Posted on 17 May 2013, 00:28:35 BST
Spin says:
Our coloureds are happy as they are. We don't need you communist, gay-loving liberals to tell us how to treat our coloureds... (A line heard even today in the US)

In reply to an earlier post on 17 May 2013, 10:07:12 BST
Drew Jones says:
"Drew, that comes down to your definitions of 'know' and 'knowledge'"
Of course, a discussion relies on definitions. If your definition of 'knowledge' is wide enough for an exhaustive understanding of possibilities to be equivalent to knowledge of the future you maybe making an internalising consistent point but a misleading one.

"And in this instance we have limited the scope to dice rolling for simplicity, however when applied to the rest of life there are huge complexities that we cannot account for, but God does"
Sure but increasing the perspective only increases the problem if, at base, you have included an understanding of possibilities to be equivalent to knowledge of the future - that is where I think I have identified a problem.

"The further into the future we go the more the possibiliites and this is certainly not the same kind of knowledge that we can hold at all..."
The argument isn't that the Molinist god isn't more knowledgable than a human but that he isn't omniscient or knowledgable to the greatest degree conceivable.

"... whereas in Molinism God can see all of those 'unknown' factors and therefore know all of the possible outcomes all of the possible impacts of one event on another and so on."
But he doesn't know which will be the outcome. The Calvinist god could work out all possible outcomes - it's just irrelevant to him because he knows that one extra thing: what will happen.

"A Calvinistic God however knows none of that (except as a fiction) because it is inconsequential."
As you say, it's inconsequential but he knows it. The flaw in your approach is to equate this inconsequential knowledge with not known and that is an error.

"Knowing a potential future for a past event that was never going to happen is wasteful and wistful."
Yet that's how the Molinist god spends his time, that is the improvement he has on us - a "wasteful and wistful" addition to the knowledge set.

In reply to an earlier post on 17 May 2013, 10:31:28 BST
Dan Fante says:
A line heard in your head today.

Posted on 17 May 2013, 11:22:32 BST
Bellatori says:
Whilst Wayne is gathering his arguments let us indulge in some thought experiments.

Posit 1 - God either exists inside time or outside time.
# # # #
- [Work item]
In the forum thread on God's knowledge of the future, at what date and time did Bellatori post the message proposing some thought experiments?
# # # #
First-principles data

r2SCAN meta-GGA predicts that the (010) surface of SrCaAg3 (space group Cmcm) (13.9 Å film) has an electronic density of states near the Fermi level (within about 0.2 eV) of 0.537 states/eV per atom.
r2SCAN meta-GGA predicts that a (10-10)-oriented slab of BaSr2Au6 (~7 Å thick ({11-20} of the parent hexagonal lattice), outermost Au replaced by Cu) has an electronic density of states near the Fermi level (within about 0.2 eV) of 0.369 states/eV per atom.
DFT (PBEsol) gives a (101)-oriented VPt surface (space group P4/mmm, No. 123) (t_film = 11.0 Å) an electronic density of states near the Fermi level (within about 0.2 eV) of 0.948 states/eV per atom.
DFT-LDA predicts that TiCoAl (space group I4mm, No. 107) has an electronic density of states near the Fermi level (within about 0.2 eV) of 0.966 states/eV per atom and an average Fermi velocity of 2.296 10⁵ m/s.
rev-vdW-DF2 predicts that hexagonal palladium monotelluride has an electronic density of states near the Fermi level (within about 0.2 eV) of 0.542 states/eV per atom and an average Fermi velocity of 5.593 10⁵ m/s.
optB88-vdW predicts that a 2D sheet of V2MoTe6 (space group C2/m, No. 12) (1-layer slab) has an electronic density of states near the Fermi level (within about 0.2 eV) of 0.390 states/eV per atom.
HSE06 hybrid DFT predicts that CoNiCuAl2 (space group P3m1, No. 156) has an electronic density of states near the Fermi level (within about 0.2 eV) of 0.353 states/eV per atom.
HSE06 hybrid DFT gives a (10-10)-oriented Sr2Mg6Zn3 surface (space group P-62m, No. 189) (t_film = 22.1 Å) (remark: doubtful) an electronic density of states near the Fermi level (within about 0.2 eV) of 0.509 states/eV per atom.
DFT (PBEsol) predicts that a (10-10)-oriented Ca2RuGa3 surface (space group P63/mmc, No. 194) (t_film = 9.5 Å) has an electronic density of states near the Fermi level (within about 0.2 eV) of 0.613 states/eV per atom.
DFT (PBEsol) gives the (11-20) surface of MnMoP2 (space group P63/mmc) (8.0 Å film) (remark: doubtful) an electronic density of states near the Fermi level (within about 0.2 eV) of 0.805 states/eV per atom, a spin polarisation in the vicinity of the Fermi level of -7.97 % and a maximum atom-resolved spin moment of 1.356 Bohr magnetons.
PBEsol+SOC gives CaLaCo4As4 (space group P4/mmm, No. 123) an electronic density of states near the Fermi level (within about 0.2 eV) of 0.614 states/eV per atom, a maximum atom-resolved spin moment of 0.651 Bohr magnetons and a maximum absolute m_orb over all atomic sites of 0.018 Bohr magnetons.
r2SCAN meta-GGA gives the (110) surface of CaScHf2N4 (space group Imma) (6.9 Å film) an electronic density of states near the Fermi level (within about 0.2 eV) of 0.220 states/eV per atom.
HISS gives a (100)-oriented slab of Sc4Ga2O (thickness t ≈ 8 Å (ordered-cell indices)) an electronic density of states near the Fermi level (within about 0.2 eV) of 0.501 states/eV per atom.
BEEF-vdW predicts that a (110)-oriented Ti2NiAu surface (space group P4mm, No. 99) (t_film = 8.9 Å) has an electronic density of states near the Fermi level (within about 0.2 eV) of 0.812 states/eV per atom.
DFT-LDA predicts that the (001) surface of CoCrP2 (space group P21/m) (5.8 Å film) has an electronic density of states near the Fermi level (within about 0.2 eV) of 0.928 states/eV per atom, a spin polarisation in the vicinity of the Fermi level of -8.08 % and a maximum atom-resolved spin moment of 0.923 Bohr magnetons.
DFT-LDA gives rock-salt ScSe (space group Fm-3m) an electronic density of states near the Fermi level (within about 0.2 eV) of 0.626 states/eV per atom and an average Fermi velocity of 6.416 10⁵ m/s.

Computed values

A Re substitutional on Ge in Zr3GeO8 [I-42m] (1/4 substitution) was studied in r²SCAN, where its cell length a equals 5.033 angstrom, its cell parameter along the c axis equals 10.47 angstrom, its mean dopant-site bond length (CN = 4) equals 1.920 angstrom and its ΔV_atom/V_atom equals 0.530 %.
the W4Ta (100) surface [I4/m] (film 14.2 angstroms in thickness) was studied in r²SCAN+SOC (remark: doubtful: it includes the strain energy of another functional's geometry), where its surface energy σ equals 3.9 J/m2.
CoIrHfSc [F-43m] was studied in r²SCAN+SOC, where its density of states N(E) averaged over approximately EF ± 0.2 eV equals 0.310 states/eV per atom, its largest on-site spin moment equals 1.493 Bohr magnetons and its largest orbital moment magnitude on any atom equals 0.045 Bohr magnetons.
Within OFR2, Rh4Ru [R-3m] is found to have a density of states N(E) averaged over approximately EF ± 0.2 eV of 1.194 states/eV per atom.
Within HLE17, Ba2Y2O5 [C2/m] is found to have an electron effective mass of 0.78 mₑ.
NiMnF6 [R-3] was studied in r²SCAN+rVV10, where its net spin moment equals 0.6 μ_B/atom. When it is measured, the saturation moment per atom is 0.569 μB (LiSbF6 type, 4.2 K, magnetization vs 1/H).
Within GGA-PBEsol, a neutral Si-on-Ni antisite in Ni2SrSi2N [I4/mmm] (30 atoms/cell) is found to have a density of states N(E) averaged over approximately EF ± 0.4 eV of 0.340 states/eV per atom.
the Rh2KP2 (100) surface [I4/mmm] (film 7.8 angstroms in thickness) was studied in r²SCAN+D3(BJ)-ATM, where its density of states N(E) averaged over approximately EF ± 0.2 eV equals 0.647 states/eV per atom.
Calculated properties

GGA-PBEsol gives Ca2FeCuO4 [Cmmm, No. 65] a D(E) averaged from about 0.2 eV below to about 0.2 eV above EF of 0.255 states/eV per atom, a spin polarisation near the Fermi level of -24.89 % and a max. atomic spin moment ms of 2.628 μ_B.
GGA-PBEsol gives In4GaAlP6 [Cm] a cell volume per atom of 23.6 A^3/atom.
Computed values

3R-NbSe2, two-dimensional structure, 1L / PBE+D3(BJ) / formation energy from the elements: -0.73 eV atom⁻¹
# # # #
- [Final answer]
17 May 2013, 11:22:32 BST